* Exercise details *
In the text on the glass-bending system, what replaces the preliminary specific support and serves as a preliminary support?

An embodiment is described hereinafter using three chambers with a shuttle suction lower mold and a shuttle specific support.
This system is substantially identical to the preceding one except that the preliminary specific support is replaced by a suction lower mold serving as a preliminary support. This mold terminates the bending of the glass in the case of relatively complex shapes. The temperature range of the chambers is substantially identical to the preceding situation. However, in this variant, the passage of the first principal face of the glass (in the lower face position) below the upper homogeneous temperature occurs after bending on the suction lower mold, in particular when the glass is held against the transfer upper forming mold. The glass is then placed on the cooling specific support in the critical temperature range.
According to this variant, the separation and transfer means comprise
The gravity support is mobile laterally and able to be positioned under the separation upper forming mold, the gravity support and the separation upper forming mold are able to be moved toward one another or away from one another so that the separation upper forming mold can take charge of the glass, offload it from the gravity support and then be moved away from the latter, the suction lower mold is mobile laterally and able to enter the separation chamber, to be positioned under the separation upper forming mold, the suction lower mold and the separation upper forming mold are able to be moved toward one another or away from one another so that the separation upper forming mold can release and press the glass onto the suction lower mold and then be moved away from the latter, the suction lower mold is able to exit the separation chamber loaded with glass and then able to enter the transfer chamber (the exit of the separation chamber and the entry of the transfer chamber generally being concomitant during the same lateral movement) and to be positioned under the transfer upper forming mold, the suction lower mold and the transfer upper forming mold are able to be moved toward one another or away from one another (by movement of either one or both of them) so that the transfer upper forming mold can take charge of the glass, offload it from the suction lower mold and then be moved away from the latter, the cooling specific support is mobile laterally and able to enter or to exit the transfer chamber and to be positioned under the transfer upper forming mold or to be moved away from that position, and the cooling specific support and the transfer upper forming mold are able to be moved toward one another or away from one another (by movement of either one or both of them) so that the transfer upper forming mold can release the glass onto the cooling specific support.

* Recorded data *
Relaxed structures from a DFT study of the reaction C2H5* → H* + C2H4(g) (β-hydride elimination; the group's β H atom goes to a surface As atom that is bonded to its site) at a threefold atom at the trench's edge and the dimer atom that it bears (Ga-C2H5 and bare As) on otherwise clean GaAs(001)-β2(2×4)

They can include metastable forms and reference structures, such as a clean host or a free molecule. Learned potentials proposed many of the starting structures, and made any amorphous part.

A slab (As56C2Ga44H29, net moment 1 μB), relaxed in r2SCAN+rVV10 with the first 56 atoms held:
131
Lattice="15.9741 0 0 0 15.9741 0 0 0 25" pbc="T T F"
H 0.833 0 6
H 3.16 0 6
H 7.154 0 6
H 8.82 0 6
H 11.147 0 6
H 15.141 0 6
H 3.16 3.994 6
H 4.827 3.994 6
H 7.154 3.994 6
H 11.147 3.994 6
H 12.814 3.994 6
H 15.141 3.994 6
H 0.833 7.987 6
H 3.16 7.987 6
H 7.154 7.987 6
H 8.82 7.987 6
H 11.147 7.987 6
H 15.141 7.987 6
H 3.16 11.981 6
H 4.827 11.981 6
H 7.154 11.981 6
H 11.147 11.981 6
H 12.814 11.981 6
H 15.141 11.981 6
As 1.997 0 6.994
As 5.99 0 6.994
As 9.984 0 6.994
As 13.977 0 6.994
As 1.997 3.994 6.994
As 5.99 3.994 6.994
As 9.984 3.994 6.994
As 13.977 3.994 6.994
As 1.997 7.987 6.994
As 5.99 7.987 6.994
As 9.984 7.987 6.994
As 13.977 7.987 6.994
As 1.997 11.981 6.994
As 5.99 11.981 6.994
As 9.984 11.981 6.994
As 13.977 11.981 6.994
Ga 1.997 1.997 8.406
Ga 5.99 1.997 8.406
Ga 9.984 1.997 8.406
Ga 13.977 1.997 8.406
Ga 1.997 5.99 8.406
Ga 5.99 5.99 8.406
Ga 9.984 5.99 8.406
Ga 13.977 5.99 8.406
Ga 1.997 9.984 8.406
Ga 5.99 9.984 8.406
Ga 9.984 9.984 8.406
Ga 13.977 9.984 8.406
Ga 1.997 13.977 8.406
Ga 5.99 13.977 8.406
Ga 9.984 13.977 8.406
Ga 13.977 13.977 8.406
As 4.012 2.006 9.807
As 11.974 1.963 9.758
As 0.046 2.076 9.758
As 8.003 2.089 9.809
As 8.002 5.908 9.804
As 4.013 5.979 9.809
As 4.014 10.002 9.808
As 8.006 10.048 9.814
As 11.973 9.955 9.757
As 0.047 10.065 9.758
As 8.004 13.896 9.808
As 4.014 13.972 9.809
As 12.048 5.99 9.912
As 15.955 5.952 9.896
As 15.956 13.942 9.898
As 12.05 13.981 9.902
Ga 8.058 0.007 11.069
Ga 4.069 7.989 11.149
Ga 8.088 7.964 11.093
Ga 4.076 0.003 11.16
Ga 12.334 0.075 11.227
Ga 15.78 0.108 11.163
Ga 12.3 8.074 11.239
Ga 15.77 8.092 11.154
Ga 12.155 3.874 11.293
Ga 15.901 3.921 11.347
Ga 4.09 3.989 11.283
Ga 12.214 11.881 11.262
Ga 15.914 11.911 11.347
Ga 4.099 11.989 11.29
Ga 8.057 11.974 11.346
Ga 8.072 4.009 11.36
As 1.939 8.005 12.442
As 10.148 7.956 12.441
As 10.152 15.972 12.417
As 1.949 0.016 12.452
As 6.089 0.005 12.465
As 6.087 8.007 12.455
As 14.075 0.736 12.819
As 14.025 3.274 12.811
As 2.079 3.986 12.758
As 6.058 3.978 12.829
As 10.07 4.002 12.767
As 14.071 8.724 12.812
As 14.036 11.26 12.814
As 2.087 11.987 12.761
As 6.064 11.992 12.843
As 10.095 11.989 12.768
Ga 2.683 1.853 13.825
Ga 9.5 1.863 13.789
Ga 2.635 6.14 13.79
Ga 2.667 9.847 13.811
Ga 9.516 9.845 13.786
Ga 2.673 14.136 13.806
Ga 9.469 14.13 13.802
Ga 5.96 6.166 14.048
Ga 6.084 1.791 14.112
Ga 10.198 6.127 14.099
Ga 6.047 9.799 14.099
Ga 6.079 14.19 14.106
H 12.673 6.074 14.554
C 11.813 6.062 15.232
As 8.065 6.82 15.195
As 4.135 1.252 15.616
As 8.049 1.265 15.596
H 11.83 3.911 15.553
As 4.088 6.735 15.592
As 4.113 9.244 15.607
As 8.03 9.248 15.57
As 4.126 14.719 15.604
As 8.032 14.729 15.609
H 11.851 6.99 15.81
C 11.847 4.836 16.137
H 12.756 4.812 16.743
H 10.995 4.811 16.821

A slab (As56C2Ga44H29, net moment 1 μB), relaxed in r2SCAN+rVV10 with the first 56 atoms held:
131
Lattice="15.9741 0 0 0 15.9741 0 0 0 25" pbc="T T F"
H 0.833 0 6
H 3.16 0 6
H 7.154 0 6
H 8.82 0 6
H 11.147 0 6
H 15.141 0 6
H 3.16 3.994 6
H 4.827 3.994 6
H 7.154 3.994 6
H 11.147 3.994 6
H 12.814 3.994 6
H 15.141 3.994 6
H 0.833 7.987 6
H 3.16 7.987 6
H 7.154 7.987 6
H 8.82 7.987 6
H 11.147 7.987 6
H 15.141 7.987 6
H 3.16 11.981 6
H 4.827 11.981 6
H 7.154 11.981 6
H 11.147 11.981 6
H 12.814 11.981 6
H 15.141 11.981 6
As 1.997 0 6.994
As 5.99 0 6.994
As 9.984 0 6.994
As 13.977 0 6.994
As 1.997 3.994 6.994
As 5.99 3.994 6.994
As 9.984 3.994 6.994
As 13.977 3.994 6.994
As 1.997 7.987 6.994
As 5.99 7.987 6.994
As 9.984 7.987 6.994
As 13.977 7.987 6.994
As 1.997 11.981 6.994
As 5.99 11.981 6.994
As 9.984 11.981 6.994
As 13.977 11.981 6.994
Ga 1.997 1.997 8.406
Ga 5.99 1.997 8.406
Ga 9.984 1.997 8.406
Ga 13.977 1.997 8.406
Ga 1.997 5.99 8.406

* * *

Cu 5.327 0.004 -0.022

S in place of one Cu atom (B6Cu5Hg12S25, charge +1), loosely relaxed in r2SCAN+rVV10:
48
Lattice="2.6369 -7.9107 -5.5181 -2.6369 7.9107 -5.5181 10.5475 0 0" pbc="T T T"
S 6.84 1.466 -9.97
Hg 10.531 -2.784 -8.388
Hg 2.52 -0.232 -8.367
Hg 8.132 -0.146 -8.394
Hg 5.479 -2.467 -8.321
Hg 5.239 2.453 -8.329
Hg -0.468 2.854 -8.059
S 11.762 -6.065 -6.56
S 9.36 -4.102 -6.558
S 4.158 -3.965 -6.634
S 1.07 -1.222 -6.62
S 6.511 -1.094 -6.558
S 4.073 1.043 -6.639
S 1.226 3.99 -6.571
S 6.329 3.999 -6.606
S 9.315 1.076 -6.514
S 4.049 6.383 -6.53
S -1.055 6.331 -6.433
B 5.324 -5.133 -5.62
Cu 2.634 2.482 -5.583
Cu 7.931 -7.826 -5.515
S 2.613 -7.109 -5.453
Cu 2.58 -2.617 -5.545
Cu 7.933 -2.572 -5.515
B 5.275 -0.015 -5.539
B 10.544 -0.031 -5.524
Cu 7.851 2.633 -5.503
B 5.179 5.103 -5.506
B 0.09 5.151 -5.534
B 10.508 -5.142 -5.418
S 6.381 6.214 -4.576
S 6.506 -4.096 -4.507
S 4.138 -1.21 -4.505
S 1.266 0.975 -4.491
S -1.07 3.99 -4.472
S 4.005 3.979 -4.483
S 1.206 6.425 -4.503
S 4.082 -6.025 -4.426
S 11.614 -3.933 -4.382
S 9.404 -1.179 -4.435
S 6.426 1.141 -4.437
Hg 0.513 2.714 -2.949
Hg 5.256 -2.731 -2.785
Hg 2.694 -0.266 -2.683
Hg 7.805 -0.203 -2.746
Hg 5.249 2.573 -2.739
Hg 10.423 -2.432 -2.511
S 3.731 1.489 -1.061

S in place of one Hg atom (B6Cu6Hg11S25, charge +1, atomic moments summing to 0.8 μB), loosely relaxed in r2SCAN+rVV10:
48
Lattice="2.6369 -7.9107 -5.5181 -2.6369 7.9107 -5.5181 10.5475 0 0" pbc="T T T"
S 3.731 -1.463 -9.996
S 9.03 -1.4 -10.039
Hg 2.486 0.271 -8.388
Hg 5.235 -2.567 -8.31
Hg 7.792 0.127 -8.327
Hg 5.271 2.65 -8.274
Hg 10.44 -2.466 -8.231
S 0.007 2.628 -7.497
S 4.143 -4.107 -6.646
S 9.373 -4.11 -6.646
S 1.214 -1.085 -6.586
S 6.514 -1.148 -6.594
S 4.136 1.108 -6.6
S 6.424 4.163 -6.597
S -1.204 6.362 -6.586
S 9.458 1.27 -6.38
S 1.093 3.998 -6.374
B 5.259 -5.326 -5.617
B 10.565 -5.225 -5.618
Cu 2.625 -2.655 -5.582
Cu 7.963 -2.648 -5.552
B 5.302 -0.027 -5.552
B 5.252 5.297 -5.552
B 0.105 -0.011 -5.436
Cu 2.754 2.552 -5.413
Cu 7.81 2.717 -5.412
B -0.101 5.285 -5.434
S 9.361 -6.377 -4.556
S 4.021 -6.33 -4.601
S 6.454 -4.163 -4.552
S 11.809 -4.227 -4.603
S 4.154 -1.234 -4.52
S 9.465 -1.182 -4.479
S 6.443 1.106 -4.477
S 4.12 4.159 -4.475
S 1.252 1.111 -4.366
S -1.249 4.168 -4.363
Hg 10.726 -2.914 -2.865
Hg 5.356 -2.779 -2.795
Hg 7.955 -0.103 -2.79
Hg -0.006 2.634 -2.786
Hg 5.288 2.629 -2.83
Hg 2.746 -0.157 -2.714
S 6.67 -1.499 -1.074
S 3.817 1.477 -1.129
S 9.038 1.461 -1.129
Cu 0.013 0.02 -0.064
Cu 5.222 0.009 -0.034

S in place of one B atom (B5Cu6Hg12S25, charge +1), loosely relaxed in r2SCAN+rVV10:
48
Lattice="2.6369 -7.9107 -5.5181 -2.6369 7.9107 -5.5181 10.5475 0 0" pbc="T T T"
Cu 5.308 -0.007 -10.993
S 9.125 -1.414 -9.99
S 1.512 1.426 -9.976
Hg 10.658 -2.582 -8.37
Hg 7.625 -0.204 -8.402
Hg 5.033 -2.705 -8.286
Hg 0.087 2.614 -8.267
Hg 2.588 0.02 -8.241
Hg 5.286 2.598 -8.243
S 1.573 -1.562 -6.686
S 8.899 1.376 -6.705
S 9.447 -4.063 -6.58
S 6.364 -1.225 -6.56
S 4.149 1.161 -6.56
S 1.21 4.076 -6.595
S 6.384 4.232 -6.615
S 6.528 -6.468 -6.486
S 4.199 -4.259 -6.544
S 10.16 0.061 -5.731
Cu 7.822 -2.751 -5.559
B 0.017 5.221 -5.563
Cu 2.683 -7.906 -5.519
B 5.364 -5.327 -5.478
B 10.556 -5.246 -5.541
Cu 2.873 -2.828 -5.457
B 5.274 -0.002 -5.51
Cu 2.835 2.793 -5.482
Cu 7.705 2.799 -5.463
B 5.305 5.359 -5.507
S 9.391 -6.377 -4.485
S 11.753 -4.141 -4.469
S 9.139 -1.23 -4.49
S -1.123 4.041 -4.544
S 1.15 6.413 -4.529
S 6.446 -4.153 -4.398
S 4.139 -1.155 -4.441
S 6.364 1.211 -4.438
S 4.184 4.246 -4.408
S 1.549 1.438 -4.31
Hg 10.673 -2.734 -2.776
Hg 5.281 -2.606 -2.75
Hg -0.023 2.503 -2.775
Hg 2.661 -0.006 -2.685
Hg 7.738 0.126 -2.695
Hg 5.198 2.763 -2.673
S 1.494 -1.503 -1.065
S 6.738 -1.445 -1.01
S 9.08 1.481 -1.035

* Answer for the task *
A suction lower mold.